Sunday, November 16, 2014

Universal Atonement in the Early Church

In spite of recent revisionist attempts to portray Limited Atonement (Particular Redemption) as being the theology of the early Church[1], the evidence for Christ dying for all men, not just individuals within all ethnic groups, is all over the literature of both Scripture and early Christianity. As one representative example, take Eusebius of Caesarea in his “Oration on the Thirtieth Anniversary of Constantine’s Reign” (Migne, Patrologia Graeca: 20, 1315-51, translated by Hugo Rahner, Church and State in Early Christianity [Ignatius, 1992], p. 126):

[God the Father’s] pre-existent, only begotten Word, he who is in all, before all, and after all, intercedes with him for the salvation of all.

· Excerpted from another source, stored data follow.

Relaxed structures from a DFT study of these cases:
- triisobutylaluminium adsorbed on amorphous SiO2 with 4.1 OH per nm²
- the reaction O-H* + Al(iBu)3 → O-Al(iBu)2* + isobutane (Al(iBu)3 = triisobutylaluminium) on amorphous SiO2 with 4.1 OH per nm²
- the reaction Al(iBu)3 → AlC8H18* + C4H9* (Al(iBu)3 = triisobutylaluminium) on amorphous SiO2 with 4.1 OH per nm²

They can include metastable forms and reference structures, such as a clean host or a free molecule. Learned potentials proposed many of the starting structures, and made any amorphous part.

A slab (AlC8H29O60Si29), relaxed in r2SCAN+rVV10 with the first 34 atoms held:
127
Lattice="12.0481 0 0 -0.1842 12.0409 0 0 0 32.5" pbc="T T F"
H 6.495 8.504 6
H 1.397 2.37 6.221
H 5.891 4.253 6.189
H 11.44 11.547 6.236
O 0.269 11.59 6.618
O 0.771 2.226 6.933
O 8.161 3.645 7.092
H 10.634 4.226 7.212
Si 6.606 3.958 7.436
Si 6.571 8.685 7.449
Si 0.771 0.764 7.654
O 7.192 10.182 7.744
H 2.94 4.14 7.884
Si 9.444 3.98 8.027
O 5.941 2.668 8.148
O 7.549 7.546 8.092
O 5.076 8.57 8.086
O 2.237 0.405 8.21
O 6.488 5.182 8.481
O 9.145 0.083 8.704
O 11.695 0.874 8.784
O 9.067 5.368 8.81
O 3.884 10.753 8.875
O 9.703 2.679 8.951
Si 7.654 6.183 8.968
Si 7.948 10.878 9
Si 3.326 0.06 9.346
Si 10.2 1.178 9.301
Si 4.285 9.267 9.312
O 8.806 9.659 9.647
O 2.968 8.441 9.835
O 6.863 11.426 10.101
O 5.329 9.28 10.562
O 2.308 11.819 10.685
Si 3.012 4.293 9.329
O 3.007 5.889 9.462
O 4.471 1.165 9.661
Si 5.364 2.517 9.669
O 4.383 3.749 9.987
O 1.806 3.579 10.146
O 7.329 6.417 10.539
Si 2.842 7.02 10.57
O 6.528 2.635 10.806
O 10.357 1.091 10.9
Si 9.192 9.482 11.218
O 1.394 6.79 11.267
O 10.679 10 11.499
O 11.737 3.265 11.554
O 4.124 7.034 11.579
O 9.054 3.192 11.748
Si 1.303 3.305 11.664
O 9.001 7.967 11.728
Si 7.108 11.502 11.708
Si 10.453 2.36 11.911
Si 4.958 8.401 11.91
O 7.979 0.873 12.007
Si 7.624 2.444 11.989
Si 7.658 7.088 11.963
Si 2.01 0.283 12.139
O 8.168 10.363 12.103
O 1.962 1.916 12.221
O 0.331 11.792 12.355
O 6.403 7.989 12.489
O 1.695 4.574 12.624
Si 1.163 6.116 12.731
O 5.87 11.374 12.747
Si 11.441 10.572 12.803
O 3.989 9.263 12.866
O 7.939 6.059 13.177
O 11.704 6.126 13.341
O 0.251 9.316 13.344
O 2.752 11.613 13.269
O 10.693 1.826 13.408
O 7.173 2.77 13.507
O 1.955 7.169 13.699
H 4.254 3.815 13.91
H 4.101 5.575 13.855
O 10.405 11.21 13.891
Si 3.364 10.276 13.965
H 5.653 4.83 14.25
C 4.574 4.746 14.387
Si 1.161 8.442 14.365
Si 5.929 11.357 14.4
Si 10.308 0.674 14.472
Si 8.188 6.434 14.74
O 8.729 0.859 14.772
H 8.019 10.705 14.809
Si 7.439 1.878 14.864
Si 11.265 6.476 14.893
O 9.719 6.902 14.898
O 2.288 9.476 14.885
O 7.125 10.353 14.903
O 4.561 10.718 14.942
O 6.221 0.809 14.978
H 7.173 8.632 15.09
O 7.189 7.665 15.283
O 0.131 7.742 15.407
H 2.38 3.592 15.538
H 2.156 5.357 15.554
O 11.208 0.795 15.806
O 7.635 5.394 15.816
C 4.193 4.779 15.864
O 11.423 5.191 15.859
H 4.111 6.928 15.94
H 7.61 3.798 16.018
C 2.692 4.523 16.022
O 7.562 2.815 16.14
H 0.263 4.929 16.119
H 11.054 1.542 16.388
H 4.721 3.96 16.371
C 4.592 6.116 16.511
Al 6.503 6.513 16.732
H 2.411 4.484 17.079
H 5.45 9.054 17.282
H 4.146 6.181 17.514
H 6.926 9.866 17.819
H 8.208 7.636 18.236
C 6.005 9.388 18.167
C 7.219 7.188 18.42
H 5.396 10.154 18.653
H 7.411 6.356 19.11
C 6.326 8.232 19.112
H 5.377 7.749 19.38
H 7.904 9.264 20.172
C 6.96 8.759 20.397
H 6.31 9.473 20.908
H 7.18 7.943 21.089

A slab (H12O60Si29), relaxed in r2SCAN+rVV10 with the first 34 atoms held:
101
Lattice="12.0481 0 0 -0.1842 12.0409 0 0 0 32.5" pbc="T T F"
H 6.495 8.504 6
H 1.397 2.37 6.221
H 5.891 4.253 6.189
H 11.44 11.547 6.236
O 0.269 11.59 6.618
O 0.771 2.226 6.933
O 8.161 3.645 7.092
H 10.634 4.226 7.212
Si 6.606 3.958 7.436
Si 6.571 8.685 7.449
Si 0.771 0.764 7.654
O 7.192 10.182 7.744
H 2.94 4.14 7.884
Si 9.444 3.98 8.027
O 5.941 2.668 8.148
O 7.549 7.546 8.092
O 5.076 8.57 8.086
O 2.237 0.405 8.21
O 6.488 5.182 8.481
O 9.145 0.083 8.704
O 11.695 0.874 8.784
O 9.067 5.368 8.81
O 3.884 10.753 8.875
O 9.703 2.679 8.951
Si 7.654 6.183 8.968
Si 7.948 10.878 9
Si 3.326 0.06 9.346
Si 10.2 1.178 9.301
Si 4.285 9.267 9.312
O 8.806 9.659 9.647
O 2.968 8.441 9.835
O 6.863 11.426 10.101
O 5.329 9.28 10.562
O 2.308 11.819 10.685
Si 3.029 4.291 9.322
O 3.056 5.888 9.429
O 4.474 1.16 9.66
Si 5.364 2.51 9.662
O 4.391 3.742 9.995
O 1.82 3.574 10.13
O 7.341 6.415 10.54
Si 2.866 7.008 10.546
O 6.544 2.616 10.781
O 10.345 1.095 10.905
O 1.408 6.744 11.204
Si 9.174 9.487 11.223
O 11.761 3.255 11.545
O 10.642 10.052 11.513
O 4.133 7.022 11.568
O 9.057 3.194 11.728
Si 1.331 3.291 11.651
O 9.019 7.97 11.7
Si 7.083 11.507 11.707
Si 10.462 2.374 11.901
Si 4.978 8.381 11.914
Si 7.628 2.457 11.969
Si 7.698 7.065 11.977
Si 1.992 0.264 12.139
O 7.952 0.875 12.069
O 8.128 10.355 12.111
O 1.974 1.9 12.215
O 0.297 11.818 12.369
O 6.415 7.945 12.499
O 1.748 4.554 12.606
Si 1.173 6.088 12.67
O 5.816 11.382 12.71
Si 11.379 10.621 12.83
O 4.014 9.231 12.892
O 8.061 6.024 13.149
O 11.696 6.04 13.224
O 2.707 11.555 13.258
O 10.678 1.883 13.42
O 0.154 9.364 13.411
O 7.144 2.848 13.47
O 1.893 7.182 13.642
O 10.314 11.298 13.877
Si 3.326 10.226 13.971
Si 1.071 8.411 14.354
Si 5.868 11.37 14.361
Si 10.259 0.75 14.493
H 7.939 10.482 14.457
Si 8.352 6.454 14.716
Si 7.34 1.935 14.801
O 6.151 0.851 14.901
O 8.715 1.067 14.88
Si 11.435 6.195 14.85
O 8.337 8.062 14.86
O 2.236 9.42 14.874
O 7.082 10.443 14.898
O 4.503 10.75 14.94
H 7.521 8.558 14.992
O 9.868 6.015 15.099
O 0.022 7.636 15.333
H 0.105 4.149 15.398
O 0.229 5.064 15.656
O 7.279 5.782 15.702
O 11.199 0.847 15.805
H 7.205 4.819 15.763
O 7.26 3.005 16.023
H 10.927 1.393 16.544
H 7.146 2.682 16.919

A slab (AlC12H39O60Si29), relaxed in r2SCAN+rVV10 with the first 34 atoms held:
141
Lattice="12.0481 0 0 -0.1842 12.0409 0 0 0 32.5" pbc="T T F"
H 6.495 8.504 6
H 1.397 2.37 6.221
H 5.891 4.253 6.189
H 11.44 11.547 6.236
O 0.269 11.59 6.618
O 0.771 2.226 6.933
O 8.161 3.645 7.092
H 10.634 4.226 7.212
Si 6.606 3.958 7.436
Si 6.571 8.685 7.449
Si 0.771 0.764 7.654
O 7.192 10.182 7.744
H 2.94 4.14 7.884
Si 9.444 3.98 8.027
O 5.941 2.668 8.148
O 7.549 7.546 8.092
O 5.076 8.57 8.086
O 2.237 0.405 8.21
O 6.488 5.182 8.481
O 9.145 0.083 8.704
O 11.695 0.874 8.784
O 9.067 5.368 8.81
O 3.884 10.753 8.875
O 9.703 2.679 8.951
Si 7.654 6.183 8.968
Si 7.948 10.878 9.001
Si 3.326 0.06 9.347
Si 10.2 1.178 9.301
Si 4.285 9.267 9.312
O 8.806 9.659 9.647
O 2.968 8.441 9.835
O 6.863 11.426 10.101
O 5.329 9.28 10.562
O 2.308 11.819 10.685
Si 2.985 4.297 9.339
O 2.885 5.882 9.539
O 4.456 1.179 9.658
Si 5.346 2.531 9.661
O 4.38 3.778 9.97
O 1.811 3.525 10.148
O 7.347 6.416 10.548
Si 2.829 7.044 10.632
O 6.506 2.627 10.798
O 10.364 1.072 10.897
Si 9.209 9.484 11.221
O 1.438 6.913 11.448
O 11.711 3.3 11.51
O 4.161 7.02 11.574
O 10.692 9.993 11.569
O 9.028 3.18 11.687
Si 1.281 3.312 11.666
O 9.016 7.972 11.722
Si 7.113 11.509 11.699
Si 10.438 2.382 11.845
Si 4.983 8.394 11.899
O 7.967 0.883 12.035
Si 7.598 2.454 11.98
Si 7.674 7.095 11.978
O 8.188 10.383 12.096
Si 2.022 0.26 12.156
O 1.862 1.887 12.223
O 6.428 8.019 12.484
O 0.421 11.628 12.518
O 1.681 4.586 12.621
O 5.862 11.363 12.71
Si 1.052 6.107 12.816
O 3.994 9.25 12.828
Si 11.392 10.512 12.934
O 11.515 5.922 13.088
O 7.934 6.117 13.229
O 2.897 11.69 13.223
O 10.725 1.842 13.346
O 7.131 2.818 13.483
O -0.045 9.219 13.674
Si 3.418 10.304 13.902
O 10.317 11.267 13.931
O 1.605 7.087 14.001
H 10.238 3.306 14.154
O 9.809 4.159 14.293
Si 5.963 11.367 14.358
Si 10.299 0.753 14.463
Si 10.815 5.417 14.484
H 8.102 10.736 14.508
Si 1.059 8.497 14.651
O 8.756 1.034 14.81
Si 8.189 6.531 14.798
O 2.278 9.57 14.752
O 7.235 10.461 14.834
O 6.214 0.825 14.92
Si 7.383 1.944 14.851
O 4.622 10.682 14.913
H 3.021 1.54 14.997
H 1.533 2.492 14.976
O 9.802 6.584 15.003
H 7.407 8.765 14.974
H 3.094 3.298 15.144
O 7.465 7.856 15.314
C 2.524 2.409 15.433
O -0.07 5.03 15.519
O 11.286 1.113 15.699
O 7.522 5.403 15.789
H 7.5 3.809 16.032
O 7.342 2.845 16.16
H 10.818 9.654 16.208
H 6.821 5.781 16.327
H 11.802 7.322 16.302
C 0.367 8.223 16.337
H 11.444 0.476 16.402
H 0.835 11.037 16.392
Al 0.023 4.058 16.946
C 11.578 9.362 16.945
C 2.44 2.295 16.951
H 1.207 7.986 17.004
H 4.246 1.091 17.134
H 1.799 1.434 17.189
H 9.645 3.433 17.187
H 4.515 2.823 17.287
C 0.384 10.583 17.279
H 2.476 4.407 17.355
C 3.822 2.015 17.537
C 1.807 3.558 17.566
H 11.841 11.334 17.815
C 10.366 3.888 17.881
H 10.2 8.021 17.95
H 1.207 10.309 17.946
H 9.985 4.911 18.027
C 10.848 8.867 18.191
H 10.071 1.174 18.315
H 11.767 1.611 18.615
H 3.782 1.93 18.625
H 10.229 9.653 18.629
H 1.789 3.46 18.66
H 11.565 8.541 18.95
C 10.75 1.672 19.016
H 8.192 2.732 19.14
C 10.317 3.123 19.21
C 8.919 3.178 19.825
H 11.018 3.588 19.916
H 10.729 1.115 19.956
H 8.612 4.209 20.008
H 8.873 2.636 20.773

Christ died for all men and intercedes for all men, not just a select few based on an arbitrary decision in the eternal past by God just to display his justice while actively (or passively; there is an internal debate within Calvinism about this) reprobating the rest of humanity. Such is not biblical, but Satanical (cf. Gal 1:6-9).


[1] For a thorough refutation of Reformed understandings of Christ’s atonement, see Darrin W. Snyder Belousek, Atonement, Justice and Peace: The Message of the Cross and the Mission of the Church (Grand Rapids, Mich.: Eerdmans, 2012).